Accpet_mutex cause nginx worker balance problem

addis_a · August 3, 2014, 3:29pm

hello,

  I use ab to test performance. but when i turn on accept_mutex,  I

found the num of connection for every nginx worker is not balance. for
example,
I have 4 core and start 4 nginx worker.

ab -n 300000 -c 1000 -k “http://XXX/”

the establish connection of nginx worker

(netstat -antp|grep ESTABLISHED|awk -F" " ‘{print $7}’|sort|uniq -c)

644 24619/nginx:
1 24620/nginx:
53 24621/nginx:
302 24622/nginx:

but when I turn off accept_mutex

255 24660/nginx:
358 24661/nginx:
232 24662/nginx:
155 24663/nginx:

so if my test app is cpu bound, I will find one or two core of my 4 cpu
are
very busy but other cores are very idle

I kown accept_mutex can control accept by turn and realize worker
balance by
ngx_accept_disabled, but why " accpet_mutex off" seems control worker
balance more well ? when accept_mutex on , one or two worker can accept
connection much more than other.

thanks very much

Posted at Nginx Forum:

xinghua_hi · August 3, 2014, 9:43pm

Hello!

On Sun, Aug 03, 2014 at 09:29:19AM -0400, xinghua_hi wrote:

358 24661/nginx:
232 24662/nginx:
155 24663/nginx:

so if my test app is cpu bound, I will find one or two core of my 4 cpu are
very busy but other cores are very idle

I kown accept_mutex can control accept by turn and realize worker balance by
ngx_accept_disabled, but why " accpet_mutex off" seems control worker
balance more well ? when accept_mutex on , one or two worker can accept
connection much more than other.

With accept mutex enabled, nginx only tries to accept new
connections in one worker process (the one which was first to
become idle). This is expected to cause disbalance in tests with
small number of connections.

The ngx_accept_disabled variable is mostly unrelated and only used when
worker_connections are exhausted.

–
Maxim D.
http://nginx.org/

xinghua_hi · August 4, 2014, 4:48am

hello，

   I still can't understand why accept_mutex cause disbalance. In

code
below, multi worker will try to get mutex and the question is , why one
worker can always get the mutex ? I test many times, find that one
worker
can always accept new connection much more than others. Thanks very
much.

  if (ngx_use_accept_mutex) {
    if (ngx_accept_disabled > 0) {
        ngx_accept_disabled--;

    } else {
        if (ngx_trylock_accept_mutex(cycle) == NGX_ERROR) {
            return;
        }

        if (ngx_accept_mutex_held) {
            flags |= NGX_POST_EVENTS;

        } else {
            if (timer == NGX_TIMER_INFINITE
                || timer > ngx_accept_mutex_delay)
            {
                timer = ngx_accept_mutex_delay;
            }
        }
    }
}

Posted at Nginx Forum:

xinghua_hi · August 4, 2014, 4:58pm

Hello!

On Sun, Aug 03, 2014 at 10:47:26PM -0400, xinghua_hi wrote:

hello，
   I still can't understand why accept_mutex cause disbalance. In code
below, multi worker will try to get mutex and the question is , why one
worker can always get the mutex ? I test many times, find that one worker
can always accept new connection much more than others. Thanks very much.

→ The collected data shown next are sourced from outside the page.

DFT results

Compound; System; Functional; Nearest-neighbor distance averaged over all atoms [Å]; z_max − z_min of the atomic positions [Å]; Substituent–host nearest-neighbor distance in the film [Å]
Sr; thin film exposing the (311) face, ca. 8 Å thick, outermost strontium exchanged for cesium; GGA-PBEsol; 4.112; 9.119; 4.640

DFT results

mBEEF predicts that Cd6Rh2Pt (space group P-3m1, trigonal) has an average volume per atom of 17.8 Å³ per atom.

Compound, System, Functional, Remark, Result
GaF₃(01-12) (6-fold coordinated site), "top Ga atom (originally bonded to 6 F), 2.01 nm² cell", r2SCAN+rVV10, -, Bader charge of the Ga atom 2.22 e; length of the Ga atom's shortest bond to the surface 1.92 Å
bare (010) surface of β-Ga₂O₃, "top Ga atom (originally bonded to 3 O) carrying 1 CF3COO (the surface has 1 H on its O atoms), 1.37 nm² cell", r2SCAN+rVV10, "the surface is metastable, as it has a lower form", Bader charge of the Ga atom 1.96 e; total Bader charge of the ligands -0.70 e; outward displacement of the Ga atom 0.28 Å; length of the Ga atom's shortest bond to the surface 1.76 Å; number of the Ga atom's remaining bonds to the surface 3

Formula; Case; Functional; Remark; Core-level Mo 3d5/2 binding energy (from the Fermi level, calibrated to one measured line) [eV]; Core-level Mo 3d5/2 binding-energy shift (relative to the substrate's own line) [eV]
bare Mo(110) slab; "surface Mo atom (bonded to 10 Mo, and to Co of the adsorbate; 0.1 Å above the adsorbate-free surface's top heavy atom) beside the adsorbed product of the step CoCp(CO)2 → Co(C5H5)(CO)* + CO*, coverage 0.89 per nm²"; RPBE ΔSCF on r2SCAN+rVV10 geometries; "its lab check passed, but had no case like this; the product may have lower forms"; 227.87; -0.03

First-principles data

* aluminum orthoniobate (I-4m2), initial space group I-4m2: SCAN+rVV10 ΔEf -3.13 eV per atom
* Cd1 Mg2 S2 Te3 Zn2 (Cm): LDA (remark: doubtful: it includes the strain energy of another functional's geometry) enthalpy of mixing ΔH_mix from the Imm2 end members Mg2Cd3S2Te3 and Mg2Zn3S2Te3 0.344 meV per atom
* C2 In1 Mn2 (Cmmm): BEEF-vdW (remark: not the ground state) N(E) within ~0.2 eV of EF 0.449 states/eV per atom, spin polarization near the Fermi level -23.36 %, max. atomic spin moment ms 3.276 μ_B
* CaAuB (P-6m2): rVV10 V/N 18.6 Å3/atom
* Li7 P1 (Fm-3m): PBEsol V/N 16.1 Å3/atom
* Ba1 Bi2 Ca2 (P-3m1): PBEsol+D3(BJ) bulk modulus B0 32 GPa
* Mg3 Nb2 O8 (C2/m): MVS theoretical minimum direct band gap 5.219 eV
* dhcp Pd (P63/mmc): HSE06 V/N 15.0 Å3/atom [lab value: Pd (Fm-3m): volume = 14.71 Å³/atom (diffraction)]
* Bi2 Mg4 O1 (I4/mmm): PBEsol ΔEf -0.91 eV per atom
* In1 Mg6 Sn1 (P4/mmm): r²SCAN N(E) within ~0.2 eV of EF 0.399 states/eV per atom
* CGSe (I-42d), lattice fixed to that of CuInSe2: r²SCAN nearest-neighbor distance averaged over all atoms 2.517 Å, avg. NN distance at the Ga site (4 neighbors) 2.518 Å
* ordered ZnTe0.875S0.125 (P3m1): PET-OMat-S (machine-learned potential) bulk modulus B0 45 GPa
* titanium(IV) oxide (Fd-3m): r2SCAN+rVV10 V/N 12.1 Å3/atom [lab value: TiO2 (P42/mnm): volume = 10.41 Å³/atom (diffraction)]
* Ga2 Ru3 Sr1 (P6/mmm): HSE06 magnetic moment 0.60 μ_B/atom
* BaMgAsF (P4/nmm): r²SCAN (remark: without LO-TO splitting) top zone-centre optical mode 321 cm⁻¹
* Cd1 Se6 Zn5 (P3m1), lattice fixed to that of MgZn5Se6: PBEsol (remark: doubtful) ε∞ (isotropic average) 7.367, mean long-wavelength refractive index 2.714
* TiC (P6/mmm): GFN1-xTB (tight binding) V/N 10.3 Å3/atom [lab value: TiC (Fm-3m): volume = 10.13 Å³/atom (diffraction)]
* MgCdZn2S4 (P-42m), +2% biaxial strain in the (001) plane: PET-OMAD-S (machine-learned potential) V/N 21.6 Å3/atom
* Mg2 S3 Se1 Zn2 (P3m1): SOGGA ε∞ (isotropic average) 5.332, mean long-wavelength refractive index 2.309, optical anisotropy Δn (ne − no) -0.042
* Al4 Ni1 Pt2 Rh1 (Cmmm): PBEsol lowest optical-branch frequency at the BZ center (negative for an imaginary mode) 70.25 cm⁻¹
* H4 Na4 S3 Te1 (Cm): PBEsol hole effective mass (harmonic mean over directions) 0.944 m₀
* Al1 Rh1 Zn2 (I-4m2): HSE06 theoretical bandgap energy 0.00 eV
* SrLaAg2Ga2 (P-3m1): r²SCAN lowest optical-branch frequency at the BZ center (negative for an imaginary mode) 68.62 cm⁻¹
* yttrium orthotantalate (Cmc21): r²SCAN theoretical minimum direct band gap 4.355 eV [lab value: YTaO4 (C2/c): band gap = 5.0 eV (transmittance)]
* Sc3Ag2Zn3 (P-62m): r²SCAN N(E) within ~0.2 eV of EF 0.803 states/eV per atom
* Hf4 Mg3 Zr2 (P-1), pressurized to 2 GPa: PBEsol (remark: without LO-TO splitting) top zone-centre optical mode 256 cm⁻¹
* ZrTiN2 (Pmma): WC (remark: doubtful: it includes the strain energy of another functional's geometry) ΔEf -1.77 eV per atom
* Al1 Re1 Sn1 (I4mm): PET-OMat-S (machine-learned potential) (remark: without LO-TO splitting) top zone-centre optical mode 346 cm⁻¹
* Hf3NbCN2 (I4mm): PBEsol V/N 13.0 Å3/atom
* Ba2SnGe (Amm2): MACE-MPA-0 (machine-learned potential) bulk modulus B0 33 GPa
* In3 N4 Y1 (P-43m): PBEsol V/N 16.1 Å3/atom
* C5 Nb1 Si3 Ta1 (P3m1): PBEsol intrinsic resistivity at 300 K 140.3 μΩ-cm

Only worker which holds the accept mutex will try to accept new
connections. Other workers will only process events they already
have, or try to grab accept mutex again after 500ms timeout
(accept_mutex_delay[1]) if there are no other events to handle.

Consider a short test on otherwise idle server like one you are
doing, with many connections established during a small period of
time. Assume there are 2 workers:

worker A holds accept mutex, worker B waits for 500ms timeout
doing nothing;
in a short period of time 1000 connections comes in;
worker A woken up by the kernel, accepts a connection;
worker A goes back to the kernel to wait for more data; since
worker B is in kernel waiting for a 500ms timeout, accept mutex
is again locked by A;
worker A wokern up again, and the above repeats multiple times.

More or less this continues till worker B wakes up after 500ms and
tries to lock the accept mutex. If it is lucky and this happens
when worker A is doing something, it will be able to lock the
accept mutex. That is, further connections will be accepted by
worker B. If worker B isn’t lucky, then worker A will accept
connections for more time. For short tests this may mean that all
connections will be accepted by a single worker. (And things will
be even worse if multi_accept[2] is used.)

On a normally loaded server the above situation isn’t likely to
happen as all workers are priodically woken up by the kernel, and
will try to lock accept mutex when going back to the kernel. Thus
connections are distributed among all workers more or less evenly.
In short tests though, accept_mutex can easily cause disbalance as
described above.

[1] Core functionality
[2] Core functionality

–
Maxim D.
http://nginx.org/